Royal Caliber Consulting for High Performance Computing

# VertexAPI2: An Introduction

VertexAPI2 is a library for the rapid development of high performance GPU programs that process large graphs. Modern GPUs boast extaordinary compute capacity compared to traditional CPUs and have shown orders of magnitude greater performance in many application areas. However, it takes considerable skill and effort to effectively map even simple serial algorithms to the highly parallel architecture of GPUs. Parallel graph algorithms in particular pose many complexities and high performance GPU solutions to graph problems remain in the realm of cutting-edge art. The VertexAPI2 project hides away the complexities of programming a GPU without compromising on performance, allowing experts in the domain of graph analytics to harness the power of GPUs without requiring expertise in GPU programming. VertexAPI2 is strongly inspired by the abstraction used in Graphlab.

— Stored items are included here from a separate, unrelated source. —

Calculated properties

Compound; Space group; Method; Remark; Formation energy from the elements [eV/atom]
CuIn₂Sn₂; No. 15; SevenNet-l3i5 (machine-learned potential); -; 0.00
Cu2InScO4; P-3m1; r²SCAN; -; -1.96
Sc₂V₃BiO₉; No. 36; PBE+U; -; -2.76
HfScW₂Mo₂; No. 44; PET-MAD-S 1.6 (machine-learned potential); -; -0.09
ScGaN₂; No. 166; PBEsol; doubtful: it includes the strain energy of another functional's geometry; -1.11
AuCu₂Br₃; No. 156; PBE; doubtful: it includes the strain energy of another functional's geometry; -0.16
CsHgBr3; P63mc; LDA; doubtful: it includes the strain energy of another functional's geometry; -1.30
CdPbTe₂; No. 156; PBE; -; -0.35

First-principles data

Formula & Space group & Case & Theory & Ionization energy [eV] \\
\hline
BaPuO3 & Pnma & (010) surface, ending in O over Pu, from the bulk band edges & HSE06 & 4.19 \\
ordered Cd$_{0.5}$Zn$_{0.5}$Te & #122 & (101)-oriented surface, half a layer of Te termination above Zn, from the bulk band edges & r2SCAN+rVV10 & 5.87 \\
nickel(II) sulfate & #63 & (110)-oriented surface, half a layer of Ni termination above O, from the bulk band edges & r2SCAN+U & 7.55 \\
BaPt2S3 & P41212 & (001) surface, ending in S (out of BaS3) over 2 Pt, from the bulk band edges & r2SCAN & 5.68 \\
gamma-Y2Si2O7 & P21/c & (011) surface, ending in YO over O, from the bulk band edges & r2SCAN & 6.29 \\
copper cadmium indium sulfide CuCd$_2$InS$_4$ & #121 & (001)-oriented surface, half a layer of Cd termination above 2 S, from the bulk band edges & r2SCAN & 4.74 \\
Rb4B9S9 & P-1 & (1-10) surface, ending in S over Rb, from the bulk band edges & HSE06 & 5.60 \\
Ag$_2$Te$_4$O$_{11}$ & #2 & (010)-oriented surface, half a layer of O termination above half a layer of O and O, from the bulk band edges & HSE06 & 8.14 \\
NbS$_2$F$_2$ & #2 & (10-2)-oriented surface, half a layer of S termination above half a layer of S and F, from the bulk band edges & HSE06 & 6.22 \\
GeAs$_2$Se$_4$ & #166 & (10-14)-oriented surface, half a layer of Ge termination above Se, from the bulk band edges & r2SCAN+rVV10 & 4.99 \\
gadolinium oxyfluoride & #166 & (0001)-oriented surface, F termination above Gd, from the bulk band edges & HSE06 & 7.36 \\
W$_3$Te$_2$Se$_4$ & #187 & (0001)-oriented surface, Se termination above W, Se and Te, from the bulk band edges & HSE06 & 4.94 \\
β-Si3N4(0001) slab terminated by 6.0 NH2 and 6.0 NH per square nanometer of surface, surface N atom (bonded to 2 H, and to C of the adsorbate; accepting an H bond from N; 0.7 Å above the adsorbate-free surface's top heavy atom) beside reacted W(CO)6 (turned into C6H2NO6W (with NH2 from the slab, on Si)), 0.67 nm⁻² coverage; r2SCAN ΔSCF on r2SCAN+rVV10 geometries (remark: its lab check passed, but had no case like this; other products may be lower); nitrogen 1s ionisation energy referred to the adsorbate-free surface's vacuum level after calibration against a single measured line: 403.73 eV; N 1s core-level shift with respect to the substrate line: 3.31 eV; initial-state component of the N 1s binding energy shift with respect to the substrate line: 2.73 eV; final-state component of the N 1s CLS (referenced to the substrate line): 0.58 eV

VertexAPI2 presently targets NVIDIA GPUs using the CUDA/C++ SDK. VertexAPI2 requires Kepler or higher architecture. Single GPU performance is quite good compared to an equivalent Graphlab program, often faring better by an order of magnitude or more compared to a multi-core CPU. (NOTE: insert performance table here) VertexAPI2 supports multi-GPU setups via MPI, but there are important open problems in load balancing and certain deficiencies in current MPI libraries that cause multi-GPU scaling in the present version to be very poor. VertexAPI2 is an active project and the API is rapidly evolving as we discover improved approaches to express algorithms and automatically map them to parallel hardware. The next few sections describe the abstract model with some examples. The User Guide provides technical documentation for getting setup and building your own code.

## Obtaining VertexAPI2

The VertexAPI2 project is open-source and available under Apache License v2.0. You can clone the repository with:

git clone https://github.com/RoyalCaliber/vertexAPI2.git

There is no installation, the API is available as a bunch of header files. A simple Makefile is provided to compile some utility functions for reading graphs and to build the included example programs. For more details refer to the User Guide.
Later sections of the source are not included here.